A mix of play and irreverence

All images are by Alexander Gorlizki (born 1967) . They carry no captions or titles.



BN Goswamy

“They (Indian miniatures) were originally intended to be hand-held, to be viewed in the same way as they were painted. Looking at arm’s length I get a sense of the whole, of stories being told. There’s no single vanishing point to get sucked into but rather a plane to linger over with different perspectives and focal points. Moving closer I get lost in the breathtaking detail, going in and out of focus, feeling the eye as a muscle. Some forms dissolve and new shapes, colors and patterns take on a mesmerizing life of their own.”

— Alexander Gorlizki

Whenever one is in the Crow Collection of Asian Art at Dallas — as I was, not more than three weeks back — one knows that one is in a very special, almost precious, place. For one can sense that there is, in the very air of the place, a calm elegance, a rare combination of warmth and curiosity, an openness to receive and to give. Even more: there is always something different to see, something that questions and stimulates at once. This time there was on view, apart from the show of Bireswar Sen’s luminous landscapes that I had helped curate, an exhibition of the challenging works of Alexander Gorlizki, British artist, whose name I was familiar with but whose works I had till now not seen in the flesh.

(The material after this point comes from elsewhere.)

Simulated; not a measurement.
{"series": "On GaF₃(01-12) at its fivefold site, one Ga atom takes 1 of an anionic ligand in exchange for the surface's halide", "what_changes": "the ligand", "about": "These values are gathered from the members' own records, and the series may have further members that aren't given here. A pair of members is compared in the methods that have both. The methods disagree on it if two put it in opposite orders, each by more than any stated margin, and it's otherwise too close to tell if one is within that margin. Signs are counted likewise. A percentage is null where the mean size is within the margin. Agreement between methods doesn't show that they're right.", "quantities": [{"quantity": "the energy to take up the last ligand from its acid, in eV", "methods_and_checks": ["A model of a step in thermal atomic layer etching. Materials and reagents are varied systematically, so this pair needn't be a known or workable etch. Each value is the energy of its equation's right side less the left, so a large positive one is a very unfavourable step. What isn't in square brackets is a gas. Each gas is the one written molecule, though some would condense or form dimers, as those of Al and Ga do strongly. Plane-wave PAW DFT, with no zero-point terms. Learned potentials proposed the structures, r²SCAN+rVV10 converged them, and any other method is a single point on those. RPBE has no dispersion term, so can put a state that dispersion binds, as it does a large adsorbed molecule, far too high. This sort missed our check against the temperatures at which chlorosilanes and TiCl₄ begin to etch fluoride powders, which tests only an order. Over 17 cases, the energy of an atom's whole removal from one flat face in r²SCAN+rVV10 put 28 of 38 like pairs (74%) in the measured order, where the mark was 75% and chance gives 50%. Those cases rest on seven slabs, and no other ligand or sort of surface was tested. With two or more ligands on the atom, one search alone can miss a far lower form. On matching slabs of Hf and Zr compounds, its summed uptakes agreed within about 0.2 eV for one ligand, but with more they differed by 0.6 to 1.5 eV in 10 of 38 pairs. With a deeper search on both, 10 of 64 pairs still differed by 0.5 to 3.0 eV."], "members": [{"member": "CH₃", "note": "[surface] + CH₄ → [Ga with 1 CH₃] + HF. By a learned potential, the surface with 1 CH₃ on its Ga atom and 1 F fewer is metastable by about 0.9 eV.", "r²SCAN+rVV10": 1.58, "HSE06-D3(BJ)": 1.54, "rev-vdW-DF2": 1.39, "RPBE": 1.68, "ωB97M-V": 1.49}, {"member": "Cl", "note": "[surface] + HCl → [Ga with 1 Cl] + HF. By a learned potential, the surface with 1 Cl on its Ga atom and 1 F fewer is metastable by about 0.2 eV.", "r²SCAN+rVV10": -0.05, "HSE06-D3(BJ)": -0.1, "rev-vdW-DF2": -0.07, "RPBE": 0.17, "ωB97M-V": -0.08}, {"member": "C₂H₅", "note": "[surface] + C₂H₆ → [Ga with 1 C₂H₅] + HF. By a learned potential, the surface with 1 C₂H₅ on its Ga atom and 1 F fewer is metastable by about 0.9 eV.", "r²SCAN+rVV10": 1.41, "HSE06-D3(BJ)": 1.38, "rev-vdW-DF2": 1.28, "RPBE": 1.79, "ωB97M-V": 1.37}, {"member": "HCOO", "note": "[surface] + HCOOH → [Ga with 1 HCOO] + HF.", "r²SCAN+rVV10": -1.15, "HSE06-D3(BJ)": -1.06, "rev-vdW-DF2": -0.96, "RPBE": -0.45, "ωB97M-V": -1.15}, {"member": "I", "note": "[surface] + HI → [Ga with 1 I] + HF.", "r²SCAN+rVV10": -0.36, "HSE06-D3(BJ)": -0.49, "rev-vdW-DF2": -0.4, "RPBE": -0.06, "ωB97M-V": -0.36}, {"member": "Me₂amd", "note": "[surface] + H(Me₂amd) → [Ga with 1 Me₂amd] + HF. Me₂amd is N,N'-dimethylacetamidinate.", "r²SCAN+rVV10": -1.57, "HSE06-D3(BJ)": -1.48, "rev-vdW-DF2": -1.42, "RPBE": -0.29, "ωB97M-V": -1.61}, {"member": "NMe₂", "note": "[surface] + HNMe₂ → [Ga with 1 NMe₂] + HF. NMe₂ is dimethylamide. By a learned potential, the surface with 1 NMe₂ on its Ga atom and 1 F fewer is metastable by about 1.4 eV. Its own record lists a doubt.", "r²SCAN+rVV10": 1.49, "HSE06-D3(BJ)": 1.54, "rev-vdW-DF2": 1.24, "RPBE": 1.83}, {"member": 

[-49.5, -40.6, -34.5], "rev-vdW-DF2": [-48.3, -39.5, -33.6], "optB88-vdW": [-42.4, -34.8, -29.6], "spread": [7.1, 5.8, 4.9]}}, {"equation": "HfCp(NMe₂)₃ → Hf(C₅H₅)(NMe₂)₂* + NMe₂*", "note": "A constrained structure stands in for its transition state, so its rate is rough. Its final products' energy isn't known.", "vibrations": "from the clean face and estimated", "over_its_transition_state_from_the_bound_molecule": {"log10_prefactor_per_second_at_250_C": 9.8, "arrhenius_activation_energy_eV_at_250_C": {"r²SCAN+rVV10": 3.21, "rev-vdW-DF2": 2.66, "optB88-vdW": 2.39}, "log10_rate_constant_per_second": {"r²SCAN+rVV10": [-28.4, -21.1, -16.1], "rev-vdW-DF2": [-21.9, -15.9, -11.8], "optB88-vdW": [-18.7, -13.2, -9.5], "spread": [9.7, 7.9, 6.6]}}, "log10_chance_that_a_colliding_molecule_reacts_before_it_leaves": {"r²SCAN+rVV10": [-43.1, -36.7, -32.3], "rev-vdW-DF2": [-36.9, -31.6, -28.0], "optB88-vdW": [-30.5, -26.5, -23.7], "spread": [12.6, 10.2, 8.6]}, "log10_rate_per_site_per_second_if_it_were_the_only_reaction": {"r²SCAN+rVV10": [-39.0, -32.6, -28.2], "rev-vdW-DF2": [-32.8, -27.6, -24.0], "optB88-vdW": [-26.4, -22.4, -19.7], "spread": [12.6, 10.2, 8.5]}}, {"equation": "[C₄H₉S]* + HfCp(NMe₂)₃ → NMe₂* + [C₄H₉S]Hf(C₅H₅)(NMe₂)₂, where the inhibitor's group is in square brackets", "note": "A constrained structure stands in for its transition state, so its rate is rough. Its final products' energy isn't known.", "vibrations": "estimated", "over_its_transition_state_from_the_bound_molecule": {"log10_prefactor_per_second_at_250_C": 12.7, "log10_rate_constant_per_second": {"r²SCAN+rVV10": [-30.8, -22.5, -16.8], "rev-vdW-DF2": [-24.2, -17.2, -12.4], "optB88-vdW": [-22.4, -15.7, -11.1], "spread": [8.4, 6.8, 5.7]}}, "log10_rate_per_site_per_second_if_it_were_the_only_reaction": {"r²SCAN+rVV10": [-41.4, -34.0, -28.9], "rev-vdW-DF2": [-35.0, -28.8, -24.6], "optB88-vdW": [-30.2, -24.9, -21.3], "spread": [11.2, 9.1, 7.6]}}]}}, "on_the_layer_with_one_molecule_missing": {"the_layer_alone": {"room_above_the_roomiest_site_Å": 2.6, "work_function_eV": 3.12, "dipole_e_Å": 1.5}, "binding": {"value": {"quantity": "adsorption energy of the whole precursor, which is negative where it binds", "eV": {"r²SCAN+rVV10": -0.77, "optB88-vdW": -1.01, "rev-vdW-DF2": -0.64}, "agreement": "The slab's 3 methods with dispersion agree on the sign, and span 0.37 eV, or 48% of r²SCAN+rVV10's value."}, "held_by": "no bond or hydrogen bond, going by distances", "shortest_distances_Å": {"its H to an inhibitor's H": 2.28}, "height_of_its_Hf_above_the_undisturbed_layer's_highest_heavy_atom_Å": 2.7, "bader_charge_of_the_bound_molecule_e": 0.01}, "reactions": [{"sort": "scission of one of its C–H bonds", "equation": "HfCp(NMe₂)₃ → C₁₁H₂₂HfN₃* + H*, by C–H scission", "outcome": "DFT converged a saddle.", "doubts": ["Some of these results are doubtful; see the notes after them."], "values": [{"quantity": "energy of the saddle, from the layer and the gas apart", "eV": {"r²SCAN+rVV10": 2.12, "optB88-vdW": 1.48, "rev-vdW-DF2": 2.01}, "agreement": "The slab's 3 methods with dispersion agree on the sign, and span 0.64 eV, or 30% of r²SCAN+rVV10's value."}, {"quantity": "barrier, from the bound precursor to the saddle", "eV": {"r²SCAN+rVV10": 2.89, "optB88-vdW": 2.48, "rev-vdW-DF2": 2.64}, "agreement": "The slab's 3 methods with dispersion span 0.41 eV, or 14% of r²SCAN+rVV10's value."}, {"quantity": "that top less the same reaction's on the clean face, each from its own reactants apart, in its own cell and at its own best site, which needn't be the same one", "eV": {"r²SCAN+rVV10": 2.76, "optB88-vdW": 2.01, "rev-vdW-DF2": 2.35}, "agreement": "The slab's 3 methods with dispersion agree on the sign, and span 0.75 eV, or 27% of r²SCAN+rVV10's value."}, {"quantity": "reaction energy with all the products on the surface, from the layer and the gas apart", "eV": {"r²SCAN+rVV10": 2.02, "optB88-vdW": 1.46, "rev-vdW-DF2": 1.94}, "agreement": "The slab's 3 methods with dispersion agree on the sign, and span 0.56 eV, or 28% of r²SCAN+rVV10's value."}], "states": [{"state": "the reaction's top", "energy_eV": 2.12, "lengths_Å": {"C243–H247": 2.42, "H247–Cu94": 1.6, "C243–Cu94": 3.91}, "height_of_its_Hf_above_the_undisturbed_layer's_highest_heavy_atom_Å": 1.9, "bonded_neighbours_Å": {"Cu94": "H247 1.60, S197 2.33, S211 2.35, S169 2.45, Cu89 2.62, Cu93 2.64", "C243": "H249 1.08, H248 1.08, N242 1.32", "H247": "Cu94 1.60"}, "bader_charges_e": {"Cu94": 0.47, "C243": 0.55, "H247": -0.33}, "moments_muB": {"cell": 0.3, "Cu94": -0.04, "C243": 0.2, "H247": -0.03}, "work_function_eV": 2.14, "dipole_e_Å": 2.3}, {"state": "the products on the surface", "energy_eV": 2.02, "lengths_Å": {"C243–H247": 3.19, "H247–Cu94": 1.55, "C243–Cu94": 4.74}, "height_of_its_Hf_above_the_undisturbed_layer's_highest_heavy_atom_Å": 2.6, "bonded_neighbours_Å": {"Cu94": "H247 1.55, S211 2.26, S197 2.30, Cu93 2.50", "C243": "H248 1.08, H249 1.09, N242 1.35", "H247": "Cu94 1.55"}, "bader_charges_e": {"Cu94": 0.46, "C243": 0.42, "H247": -0.38}, "moments_muB": {"cell": 0.78, "Cu94": 0.0, "C243": 0.4, "H247": 0.0}, "work_function_eV": 2.5, "dipole_e_Å": 2.0}], "positions_Å": {"the reaction's top": "Cu89 7.26 4.96 12.17; Cu93 7.24 2.56 12.08; Cu94 7.86 3.69 14.38; S169 10.00 4.63 13.66; S197 8.10 1.41 13.98; S211 6.23 5.39 14.27; Hf221 7.64 4.59 21.09; C222 6.46 2.42 21.64; C223 5.63 3.13 20.75; C224 5.19 4.30 21.41; C225 5.76 4.32 22.71; C226 6.55 3.16 22.85; H227 6.97 1.49 21.43; H228 5.38 2.84 19.74; H229 4.53 5.05 20.99; H230 5.62 5.09 23.45; H231 7.13 2.89 23.72; C232 9.89 2.55 22.26; N233 9.37 3.70 21.58; C234 10.45 4.54 21.06; H235 9.08 1.90 22.60; H236 10.49 2.84 23.14; H237 10.55 1.96 21.61; H238 10.05 5.43 20.55; H239 11.07 4.00 20.34; H240 11.10 4.90 21.86; C241 6.46 5.40 18.33; N242 7.66 4.83 18.94; C243 8.66 4.66 18.09; H244 5.89 4.60 17.85; H245 6.73 6.12 17.55; H246 5.83 5.89 19.07; H247 8.02 3.66 15.98; H248 9.53 4.11 18.40; H249 8.67 5.18 17.14; C250 6.73 7.42 21.75; N251 7.82 6.47 21.86; C252 8.80 6.94 22.81; H253 5.99 7.08 21.02; H254 7.08 8.40 21.42; H255 6.21 7.56 22.71; H256 9.59 6.21 22.96; H257 9.27 7.88 22.48; H258 8.34 7.14 23.79"}, "notes_on_the_results": {"doubts": ["Its saddle wasn't followed down to the reactants and the products.", "Its product has a HfC₁₁H₂₂N₃ with no bond to the face or the layer. Whether that would stay wasn't calculated.", "The search drew one of the face's own Cu atoms 2.2 Å up, and the energies include that. No barrier to that was calculated.", "The search drew one of the face's own Cu atoms 2.2 Å up in the products, and the energies include that. No barrier to that was calculated."]}}, {"sort": "scission of its Hf–NMe₂ bond", "equation": "HfCp(NMe₂)₃ → Hf(C₅H₅)(NMe₂)₂* + NMe₂*", "outcome": "The reaction's top is no saddle, but a structure with its reacting bonds held at their lengths in the learned potential's saddle. It lay so high that DFT searched for no saddle, and the products weren't calculated.", "doubts": ["Some of these results are doubtful; see the notes after them."], "values": [{"quantity": "energy of the constrained top, from the layer and the gas apart", "eV": {"r²SCAN+rVV10": 3.44, "optB88-vdW": 2.75, "rev-vdW-DF2": 3.27}, "agreement": "The slab's 3 methods with dispersion agree on the sign, and span 0.69 eV, or 20% of r²SCAN+rVV10's value."}, {"quantity": "barrier, from the bound precursor to the constrained top", "eV": {"r²SCAN+rVV10":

Gorlizki is one of those artists who belong, in respect of art, to one culture but convert, as it were, to another, with supreme ease. Born in London and trained at the Slade School of Art, he migrated, and now lives more or less in two very different places: Brooklyn and Jaipur. Jaipur however looms very large in his work, for that is where, like a few other ‘outsiders’, he succumbed to the charm of traditional Indian miniatures. What they mean and do to him he has said in his own words that I have cited above. The refinement, the rhythms, the exquisite attention to detail found in them, he appears unable to resist. But clearly he is no copyist: he ploughs images, motifs, patterns, the sense of design into his own work, bringing into being a world that bears emphatically his own imprint. Long years ago, in the 16th century in fact, the great chronicler at the court of the emperor Akbar, Abu’l Fazl, spoke of something like ‘dakhl’ poetry — the Persian word dakhl means ‘entry’, ‘intrusion’ — in which a poet would take a line or a phrase from the work of another poet and turn it around, sometimes completely transform it, by adding, editing, excising, moulding, changing the context, with his own words. Great charm, as Abu’l Fazl said, would sometimes result from this, the amended verse eliciting more praise than the original. In a manner of speaking, Gorlizki is in the business of ‘dakhl’.

It is not easy to describe Gorlizki’s work, for it is not one thing that he deals with. Everything comes in: “drawing, painting, sculpture, installation, video, photography and the applied arts”, as Caron Smith, who curated the show at the Crow Collection, writes in her sensitive and provocative notes on it. Using every medium, every possible device, the artist seems to invite the viewer to free himself completely, unburden himself of the baggage he carries, and make whatever sense he can of his work. Incomplete stories are told, parlour games are played, boundaries made to recede or vanish. There is great fun in all this, wit combined with wisdom, visual sensibility limned with thought. As one enters this world, doors keep opening, light bulbs wear the briefest of bikinis, large rodents roam freely about, the goddess Durga peers down from a height, pigeons drink water from dainty cups with straws, old ‘mullahs’ play with strange mechanical devices, mushrooms dominate over trees, Krishna never lets go of his flute. It is all there: part of an ongoing Play that you can lead towards any end that you like.

There are patterns, delicate at times, unruly at others, and of course colours, everywhere. As one moves one’s eyes — one is almost tempted to move one’s hands — over Gorlizki’s images, he makes the viewer aware of his sources, pointing towards references now, lifting passages at other times. Peacock feathers, scrawled calligraphy, knotted coils, ‘jali’ windows, lotus petals, and a myriad other things, form backgrounds to unlikely things happening. Dreams mingle with cartoons, wordy comments jostle against plain statements, everything urging the viewer to fill the blanks in, carry a story further. Connections between unrelated, disparate elements are ‘yours to make’.

Not unoften, Gorlizki might take a fading hand-painted photograph and run with it. In a formal old heirloom-like photograph of a Rajasthani family, thus, — grave looking elders seated in chairs, younger men dutifully standing behind as if guarding, boys and girls squatting on the ground in front, odd objects bespeaking signs of some affluence — he would suddenly replace the head of an elder with that of an elephant, turn his sari-clad spouse seated next to him into a lioness, bring in a pet leopard wearing a rakish turban, station the family dog atop a step-ladder casting a quizzical look. What, one can legitimately wonder, does all this mean? Is it meant to be a comment? A dream? Sheer, irreverent fun? Or, is it perhaps “Plunging into the intersection between freedom and tradition. Free association. Mining visual intelligence. Subverting pomp”: Caron Smith’s thoughtful words spoken in a different context.

In the Gorlizki show at the Crow was brought in even a selection from the artist’s Studio Wall with an array of objects: paintings, drawings, textiles, photographs, torn papers, pieces of ceramic. Where does he get these things from; how does he make his selections? I wonder sometimes if he, Gorlizki, is not like a being in a vimana-like aerial car hovering in the air above with a giant magnet in hand to which earthly things keep sticking, for him to carry them home. Or to his studio.